2015-12-18

by Jerome Choo
  • Fixed an issue where plain-text POSTed to the Article API would not perform text analysis (tags, sentiment, language-detection).
  • Improved Crawlbot behavior on Ajax-heavy sites so that pages with the exact same HTML source are no longer deduplicated.
  • Fixed an issue within the Crawlbot and Bulk interfaces where the "Last 500" URL Report was incorrectly returning the first 500.
  • Improved author detection within the Article API.

2015-12-07

by Jerome Choo

The Analyze API now supports POSTed content.

2015-11-27

by Jerome Choo

The Account API now returns a list of child or sub-tokens.

2015-11-19

by Jerome Choo
  • Fixed an issue in the Analyze API where products with an API-Toolkit-overridden price field would not reflect changes in the "details" field (offerPriceDetails, regularPriceDetails, etc.).
  • Fixed an Article API issue for certain top-level domains where articles dated in the near future (e.g., tomorrow) would incorrectly be returned with a date from the prior year.

2015-11-11

by Jerome Choo
  • Crawlbot will now successfully spider URLs that contain (invalid) UTF-8 characters.
  • Global Index API: search-by-tag can optionally be performed using a tag-match shorthand.

2015-10-16

by Jerome Choo
  • Fixed an issue where Crawlbot and Bulk API data downloads did not include a filename.
  • The breadcrumb element is now a default field in the Article API.

2015-10-22

by Jerome Choo
  • We now offer an Account API for tracking token API usage and billing history.
  • Global Index API: negative search queries (diffbot AND -"machine learning") are now functioning as documented;

2015-10-08

by Jerome Choo
  • APIs no longer ignore "format characters"—invisible characters that may have an effect on neighboring characters.
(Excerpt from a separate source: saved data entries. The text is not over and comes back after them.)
Simulation summary

Calculations on a neutral tungsten-site vacancy (V_W) in NbW2ReSe8 (space group Imm2) (24 atoms per supercell, pure elements as reference) with PET-OMAD-S+D3(BJ) (machine-learned potential) yield a ΔE_f of 4.54 eV.
With DFT-HSE06, we obtain for a neutral zirconium-site vacancy (V_Zr) (site 2 of 2) in HfZr3Co4 (space group Pmmm) (32 atoms/cell) a DOS within ~0.4 eV of E_F of 0.672 states/eV per atom.
Calculations on Ba2PtPdGa6(11-20) (space group R-3m) (d_slab = 6.5 Å) with DFT-HSE06 yield a computed bandgap of 0.00 eV.
Calculations on ZrTi5(10-10) (space group P-62m) (d_slab = 13.3 Å) with DFT-r2SCAN yield a work function φ of 3.22 eV.
Calculations on MgNb17C9 (space group Cm) with DFT-r2SCAN yield a lattice parameter a of 11.27 Å, a cell parameter along the b axis of 9.419 Å and a cell length c of 7.373 Å.
Calculations on the (100) surface of Ag2TeI4 (space group I4/m) (12.0 Å film) with N12-SX yield a computed bandgap of 1.85 eV.
Calculations on Si2CSn(100) (space group Fmm2) (d_slab = 5.5 Å) with DFT-HSE06 (remark: doubtful: it includes the strain energy of another functional's geometry) yield a γ_surf of 1.16 J m⁻².
With SevenNet-l3i5 (machine-learned potential), we obtain for a neutral hafnium-site vacancy (v_Hf) in a sheet of HfVS2Se2 (36 atoms per supercell, pure elements as reference) a ΔE_f of 6.38 eV.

For example, ‌.
  • Crawlbot and Bulk Service URL Reports now offer an option to download the last 500 URLs crawled.
  • Global Index API: Faceted date queries will no longer return a min value of 0.

2015-10-01

by Jerome Choo

Hey, as of today we're publishing a changelog. It's visible... here.

2015-09-23

by Jerome Choo
  • Additional token support within a single account has been added. Additional tokens are available on a case-by-case basis to paying customers. Please contact [email protected] if you would like to discuss additional tokens.
  • API Toolkit now allows direct update of URL pattern / regular expression without having to create a new ruleset.
  • API Toolkit rule output automatically trims fields to remove leading or trailing blank spaces.
  • The diffbotUri field is now computed based on rule-based output, if a custom rule is used to override default output.
  • The resolvedPageUrl is correctly returned in Custom APIs (if a submitted page is redirected).